Question 18·Hard·Text Structure and Purpose
Read the passage below from an early-twentieth-century memoir.
The more Mr. Lytton proclaimed that our modest enterprise would transform the village, the more an indefinable unease settled over me. His charts and ledgers fanned across the oak table like the plumage of an exotic bird—flawless, irrefutable, dazzling. Yet beneath that calculated brilliance stirred the memory of last spring’s venture, when equally certain numbers evaporated with the April thaw. I nodded and smiled, but the figures before me had already begun to blur into the ghost of a loss we had never fully confessed.
Which choice best describes the main purpose of the passage?
For “main purpose” questions, first quickly paraphrase the passage in one simple sentence: who is involved, what is happening, and how the narrator feels about it. Then check the tone—positive, negative, or mixed—and what the author spends the most time on (description, argument, emotion, or narration). Finally, eliminate choices that (1) focus on a minor detail instead of the big picture, (2) add ideas not supported by the text (like clear manipulation or broad economic claims), or (3) contradict the narrator’s attitude, and choose the option that best matches your one-sentence summary and the overall tone.
Hints
Focus on the narrator, not just the charts
Reread the passage and ask: Is the author mainly describing facts about the business plan, or is the author showing how the narrator feels about that plan?
Look for positive and negative language
Underline words that describe Mr. Lytton’s charts and ledgers and then underline words that describe the narrator’s emotional state. How do those sets of words differ?
Use the memory of last spring’s venture
Pay special attention to the sentence about “last spring’s venture.” How does that memory affect the narrator’s reaction to the current proposal?
Step-by-step Explanation
Restate what the question is asking
The question asks for the main purpose of the passage. That means you should figure out why the author included this scene and what it mainly does, not just a detail it mentions.
Summarize the passage in your own words
Paraphrase the paragraph:
- Mr. Lytton is making big promises about transforming the village.
- His charts and ledgers look very impressive: “flawless, irrefutable, dazzling.”
- Despite this, the narrator feels “an indefinable unease” and remembers a past failure “last spring’s venture” where the numbers also looked certain but then “evaporated.”
- The narrator outwardly “nodded and smiled,” but inside the figures blur into “the ghost of a loss we had never fully confessed.”
So the passage is mainly about how the narrator reacts to Mr. Lytton’s presentation.
Identify the key contrast and tone
Notice the contrast:
- Positive description of the presentation: “flawless, irrefutable, dazzling,” “calculated brilliance,” charts like the “plumage of an exotic bird.” This shows admiration or at least recognition of how impressive the presentation is.

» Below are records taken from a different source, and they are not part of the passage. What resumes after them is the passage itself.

Simulation summary

neutral Fe atom interacting with a neutral Pd atom in vacuum, lowest electronic state found by scalar-relativistic r2SCAN -> HOMO energy at 0.7 Å -4.30 eV, HOMO energy at 0.8 Å -4.40 eV, HOMO energy at 0.9 Å -4.46 eV, HOMO energy at 1 Å -4.39 eV, HOMO energy at 1.1 Å -4.16 eV, HOMO energy at 1.2 Å -4.05 eV
monoclinic HfO2 (P21/c), interstitial Ru, charge -1, spin 1/2, about C1 symmetry, nucleus: O with 1 Ru at 2.11 Å and 4 Hf at 2.13 to 2.35 Å, 2.11 Å from the atom with the most spin by hybrid DFT (HSE06) (remark: this charge is never the stable one) -> principal component of A(¹⁷O) with the smallest absolute value -8.13 MHz, ¹⁷O principal hyperfine coupling constant (middle by magnitude) -8.44 MHz, principal component of A(¹⁷O) with the largest absolute value -10.8 MHz, core contribution to the ¹⁷O Fermi contact term -0.17 MHz
aqueous conversion of [Y(OH)4(H2O)2]⁻ (distorted octahedral, singlet) to [Y(OH)4]⁻ (tetrahedral, singlet), balanced by liquid water by ωB97M-V/SMD//B3LYP-D4 with no outer waters (remark: not checked against measurements) -> standard Gibbs free energy change at 25 °C -7.6 kJ mol⁻¹
tausonite (TiSrO₃), titanium-site aluminum (Al_Ti) by DFT (r2SCAN) (remark: this charge state isn't settled) -> QTAIM charge of the Al atom with the defect in the +1 charge state 2.60 e
[Pb(NO₃)(H₂O)₄]⁺ cation in water, roughly square pyramidal, singlet, ligand bound by 1 O; ligand, in any protonation state: nitrate by ωB97M-V/SMD//B3LYP-D4 with 12 explicit outer waters -> combined IAO charge of all outer-sphere H2O molecules 0.23 e
amorphous In-Ga oxide (In:Ga = 1:1), O atom (bonded to 2 In and 1 Ga; 2.72 Å from the defect) at an O vacancy (charge 0; the missing O was bonded to 2 In and 1 Ga; nearest metals Ga at 1.5 Å, In at 1.7 Å, In at 2.7 Å, Ga at 3.1 Å and Ga at 3.2 Å) by DFT (r2SCAN) (remark: not checked against measurements; a learned potential made the glass; with the core hole its sign may differ) -> O 1s XPS binding energy shift (initial-state approximation) referenced to the mean of all O sites in the defect-free film 0.05 eV, initial-state O 1s core-level binding energy shift relative to the same atom in the defect-free structure 0.34 eV
amorphous In-Zn oxide (In:Zn = 2:1), H atom (neighbours Zn at 1.72 Å (which has 4 O), In at 1.86 Å (4 O); nearest O at 2.73 and 2.84 Å) at an O vacancy holding two H (charge +2; as one H on metal and a hydroxyl; the missing O was bonded to 2 In and 2 Zn; nearest metals In at 2.0 Å, Zn at 2.1 Å, In at 2.7 Å, Zn at 3.3 Å and Zn at 3.4 Å) by LAK on r2SCAN geometries (remark: such values missed their lab check, which had only other elements; a learned potential made the glass) -> ²H quadrupole coupling C_Q (eQV_zz/h) 0.069 MHz, EFG tensor asymmetry 0.14
reaction Rh(hfac)(CO)2(g) + 5/4 N2H4(g) → Rh(s) + CF3CHO(g) + 2 HCN(g) + 3 CO(g) + 1/4 N2(g) + 3 HF(g), hfac: hexafluoroacetylacetonate by ωB97M(2) with measured sublimation enthalpies (remark: the same calculation in ωB97M-V missed its lab check) -> enthalpy of reaction at 298 K 1.27 eV
a-InZnO (In:Zn = 1:1), O atom (neighbours Zn at 1.93 Å (which has 5 O), In at 1.99 Å (5 O), In at 2.11 Å (6 O)), defect-free, quenched sample 3, 1 eV broadening, energy scale calibrated to ZnO's measured peak by r2SCAN with half a core hole (remark: not checked against measurements; a learned potential made the glass) -> absolute height of the 1st of 4 peaks in the oxygen K-edge absorption spectrum 0.83 Mb, oxygen K-edge photoabsorption cross section at peak 2 of 4 1.02 Mb, σ_peak (O K-edge XAS, peak 3 of 4) 0.75 Mb, photoabsorption cross-section σ at O K-edge peak 4 of 4 0.44 Mb
amorphous hydrogenated silicon carbide (a-SiC:H) containing 42 at.% hydrogen (Si₄₀C₄₄H₆₀ model), reaction Si-CH3 + H2O → Si-OH + CH4 of one molecule with one Si-CH3 bond, at one 1.88 Å bond picked for a low transition state, with the attacked Si bonded to 2 C and 2 Si, and the leaving C to 3 H and 1 Si at angles of 108°, 109° and 114° to the bond, with the molecule beside it, before it reacts by r2SCAN+rVV10 (remark: the glass is a bond-switching model) -> distance between the attacked Si and the leaving C 1.88 Å, distance between the attacked Si and the O of the molecule 4.28 Å, O(molecule)–H(transferred) distance 0.97 Å, distance between the leaving C and the transferred H 4.29 Å
the reaction Ru(CH3)Cp(CO)2* + O* → Ru(CH2)Cp(CO)2* + OH* on Ru(0001) by RPBE//rev-vdW-DF2 (remark: this method puts whole depositions too far uphill) -> reaction energy with each species adsorbed separately 0.06 eV
short-circuited Pt(001)/PbTiO₃(001)/Pt(001) capacitor with a tetragonal P4mm film, 21 cation planes thick, ending in TiO2, fcc Pt strained to fit the film, abrupt single-domain model, planes counted from the interface that the polarization points away from by r2SCAN+rVV10 (remark: not checked against measurements) -> DOS at the Fermi level in cation layer 19 0.024 per eV per cation, DOS at the Fermi level in cation layer 20 0.045 per eV per cation, DOS at the Fermi level in cation layer 21 0.28 per eV per cation
(111)[1-10] symmetric tilt grain boundary in MoSi₂ with the C11b structure by RPBE (remark: not checked against measurements) -> work of separation (W_sep) 2.59 J m-2
isolated neutral Ge–Ge atom pair, lowest electronic state found by scalar-relativistic r2SCAN -> HOMO energy at 0.25 Å -1.64 eV, HOMO energy at 0.3 Å -3.05 eV, HOMO energy at 0.35 Å -5.45 eV, HOMO energy at 0.4 Å -4.25 eV, HOMO energy at 0.45 Å -3.76 eV, HOMO energy at 0.5 Å -1.85 eV
dissociative electron ionisation of an isolated AsF₂Br molecule giving neutral AsFBr, F⁺ and 2 outgoing electrons by ωB97M-V//ωB97X-D3(BJ) (remark: not checked against measurements) -> minimum energy thermochemically required for the reaction at 0 K 22.11 eV
gas-phase reaction TiEt(OMe)3 → Ti(OMe)3 + Et by a collision-limit estimate on r2SCAN-D4//PBE0-D3(BJ) (remark: not checked against measurements) -> upper bound on log10(k∞/s⁻¹) at 200 °C -3.1, upper bound on log10(k∞/s⁻¹) at 300 °C 1.1, upper bound on log10(k∞/s⁻¹) at 400 °C 4.1
gaseous Pt(acac), name: (acetylacetonato)platinum by ωB97M-V//ωB97X-D3(BJ) (remark: not checked against measurements) -> ionisation energy (vertical) 7.48 eV, first adiabatic ionization energy 7.06 eV, vertical first electron affinity 0.72 eV, adiabatic electron affinity (AEA) 1.09 eV, first VDE of the corresponding monoanion 1.41 eV
Ir(111), with a quarter layer of O in fcc hollows (2×2), C atom (in C14H17Ru; bonded to 3 H and C) of the adsorbed product of the step Ru(EtCp)2 → C14H17Ru* + H* (Ru(EtCp)2 dissociates at a C-H bond of an ethyl's CH3), coverage 0.98 per nm² by r2SCAN ΔSCF on r2SCAN+rVV10 geometries (remark: its lab check passed, but had no case like this; the product may have lower forms) -> binding energy of the C 1s photoemission line (zero at the Fermi level, calibrated using one measured line) 284.18 eV
aqueous [CrO2F4]²⁻, octahedral, singlet by ωB97M-V/SMD//B3LYP-D4 with no outer waters -> HOMO eigenvalue -10.437 eV, LUMO energy (may be a diffuse state) -1.444 eV, continuum solvation energy -892.9 kJ mol⁻¹, dipole moment relative to the centre of mass 5.09 D
the aqueous cleavage of the Ga-O bond of Ga(OH)2(H2O)-OSn(OH)3 (a cluster model of an oxide of In, Ga, Zn or Sn, such as IGZO or ITO) by H3PO4, 3 further explicit waters, etchant at 1 mol/L, a path on which the metal first binds the new group by ωB97M-V/SMD//B3LYP-D4 (remark: this method missed its lab check; includes the metal's uptake of water; the metal may hold too few waters; forms with a further bridge, which can be much lower, were left out) -> reactant-complex free energy at 25 °C, referenced to the free reactants -70.0 kJ mol⁻¹, free energy of TS1 (Ga–O formation with H transfer) relative to the isolated reactants at 25 °C -67.5 kJ mol⁻¹, intermediate free energy referenced to the free reactants (bond not yet broken, entering group other than water bonded to the metal, 25 °C) -92.5 kJ mol⁻¹, Gibbs free energy of the product complex relative to the separated reactants at 25 °C -67.1 kJ mol⁻¹
reaction of HF with InCl₂(H₂O)–PH₂ (model compound for InP) that cleaves the In–P linkage in aqueous solution, 3 further explicit waters, etchant at 1 mol/L, a path on which the metal first binds the new group by ωB97M-V/SMD//B3LYP-D4 (remark: this method missed its lab check; the change with temperature is unreliable; the metal has fewer neighbors than in many solids, so may react far more easily than its film; the metal may hold too few waters; ωB97M-V's barriers on metals are below measured ones) -> overall free-energy barrier ΔG‡ (80 °C, largest climb from the reactants or any earlier minimum) 76.6 kJ mol⁻¹, log10 of the Eyring rate constant per bond (s⁻¹) at 80 °C and 1 M etchant 1.5
clean Re(0001), etch step ClF3(g) → ClF (on 3 Re) + F (on 1 Re) + F (on 3 Re) (ClF3 breaking its Cl-F bond), 1.05 nm² cell by r2SCAN+rVV10 (remark: not checked against measurements; no saddle was found) -> transition-state energy relative to the initial state of the path 0.00 eV
gaseous YCl3(NHMe2), name: trichloro(dimethylamine)yttrium by r2SCAN-D4//ωB97X-D3(BJ) (remark: not checked against measurements) -> ionisation energy (vertical) 9.96 eV, IE_ad (cation made up of loosely associated fragments) 8.97 eV, adiabatic electron affinity (AEA) 0.53 eV, first VDE of the corresponding monoanion 1.34 eV
β-Ga₂O₃ (C2/m) containing W_Ga defects at 9.5×10²⁰ cm⁻³ (2.5% of all Ga sites), periodic array of neutral dopants, site beside 6 O, at the undoped r2SCAN lattice, no spin-orbit coupling by DFT (r2SCAN) (remark: not checked against measurements; one dopant per cell can't show mixed charge states; dopant states pin the Fermi level, so the carrier count is an estimate) -> free-electron density normalized to the dopant density (n/N_dop) 0.20
H-terminated Si(110) except at the reaction site, reaction SiH4(g) → SiH3* + H* (dissociative adsorption; SiH3 goes to the Ge atom and H to the Si atom) at two bonded surface atoms (bare Si and bare Ge), 1.25 nm² cell by r2SCAN+rVV10 -> d(Si–Ge) at the TS (bond formed) 2.86 Å, d(H–Si) at the TS (bond formed) 1.58 Å, TS bond length of the Si–H bond that is cleaved 1.80 Å, lower bound on the imaginary frequency of the transition state 215 cm^-1
bixbyite In2O3 (Ia-3), Cu on In's site, S6-symmetric In site, charge +2, no free-carrier scattering by HSE06 (partly with r2SCAN force constants) + T-matrix and Boltzmann transport (remark: the same calculation in r2SCAN missed its lab check on dopants that give free carriers; the defect's scattering is probably a little low) -> defect concentration at which κ_latt(300 K) is 10% below its defect-free value 1.2e+20 per cm³
gaseous MoI4, 10 Pa in 100 Pa of N2 by ωB97M-V//PBE0-D3(BJ) (remark: not checked against measurements; a ground state's spin is unsure) -> log10 of the monomeric fraction of all formula units in equilibrium at 100 °C 0.0, log10 of the monomeric fraction of all formula units in equilibrium at 200 °C 0.0, log10 of the monomeric fraction of all formula units in equilibrium at 300 °C 0.0, log10 of the monomeric fraction of all formula units in equilibrium at 400 °C 0.0
In adatom on a free-standing 1H-TaS₂ monolayer with a V_S2 column vacancy (top and bottom S of the same column missing), at the transition state for passing through by rev-vdW-DF2 -> out-of-plane distance from the centre plane of the sheet 0.02 Å, In Bader charge 0.01 e, Hirshfeld-partitioned spin magnetization on In 0.00 Bohr magnetons, M_tot 0 Bohr magnetons, minimum In–Ta separation 2.66 Å, distortion energy of the sheet 2.57 eV
S in place of one Ni atom 0.5 Å below the Ni/Si-terminated NiSi(111) surface, axes b < a < c, S relaxes off the site by r2SCAN+rVV10 on rescaled rev-vdW-DF2 geometries (remark: the same calculation in rev-vdW-DF2 missed its lab check on pure metals; metastable, as the impurity lies lower away from the site) -> substitutional defect formation energy E_f (μ_S from gas-phase H₂S minus H₂, μ_Ni from the ferromagnetic elemental solid) 0.09 eV, energy of segregation from the corresponding site 4.0 Å deep to this site (negative if favorable) -3.13 eV
gas-phase ion-pair formation e⁻ + MoCl(OMe) → Mo(OMe)⁺ + Cl⁻ + e⁻ by CCSD(T)//ωB97X-D3(BJ) (remark: not checked against measurements) -> minimum energy thermochemically required for the reaction at 0 K 7.90 eV
gas-phase dissociative electron attachment e⁻ + MePO3H2 → PO(OH)2 + CH3⁻, parent molecule: methylphosphonic acid by PBE0-D3(BJ)//ωB97X-D3(BJ) (remark: not checked against measurements) -> minimum energy thermochemically required for the reaction at 0 K 3.93 eV
bare TiSi₂ (001) substrate (C54 phase), Hf atom (bonded to 4 I, and to 2 Si and 2 Ti of the surface) of intact adsorbed HfI4, coverage 0.64 per nm² by r2SCAN ΔSCF on r2SCAN+rVV10 geometries (remark: not checked against measurements; the thin slab distorts; the surface is metastable, as it has a lower form; less sure for a transition metal in a compound) -> EB(Hf 4f7/2) + Φ(adsorbate-free surface) − EB(Hf 4f7/2 of Hf bonded to 4 I in gas-phase HfI₄) -4.38 eV, initial-state contribution to ΔCEBE(Hf 4f7/2) w.r.t. Hf bonded to 4 I in an isolated HfI₄ molecule, with the work function φ of the adsorbate-free slab added -2.04 eV, relaxation contribution to the Hf 4f7/2 chemical shift relative to Hf bonded to 4 I in the free HfI₄ molecule, after addition of the adsorbate-free substrate's work function -2.34 eV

- Negative feelings and memory: “indefinable unease,” “last spring’s venture” that failed, numbers that “evaporated,” “ghost of a loss,” “never fully confessed.” This shows deep doubt and emotional discomfort.
The tone toward Mr. Lytton’s presentation is mixed: visually and logically impressive, but emotionally troubling and untrustworthy in the narrator’s mind.
Match your understanding to the best answer choice
Now compare this understanding to the choices:
- The passage is not mainly proving that the data are correct; the narrator actually doubts them.
- It is not mainly about giving detailed facts about the village’s hardship; the hardship appears only indirectly through a remembered failure.
- It is not clearly accusing Mr. Lytton of deliberate manipulation; the focus is on the narrator’s reaction.
Instead, the whole paragraph dramatizes how the narrator is torn: they admire how impressive the charts look but distrust what they promise because of past experience. Therefore, the best answer is To dramatize the narrator’s internal conflict between admiration for Mr. Lytton’s presentation and distrust of its promises.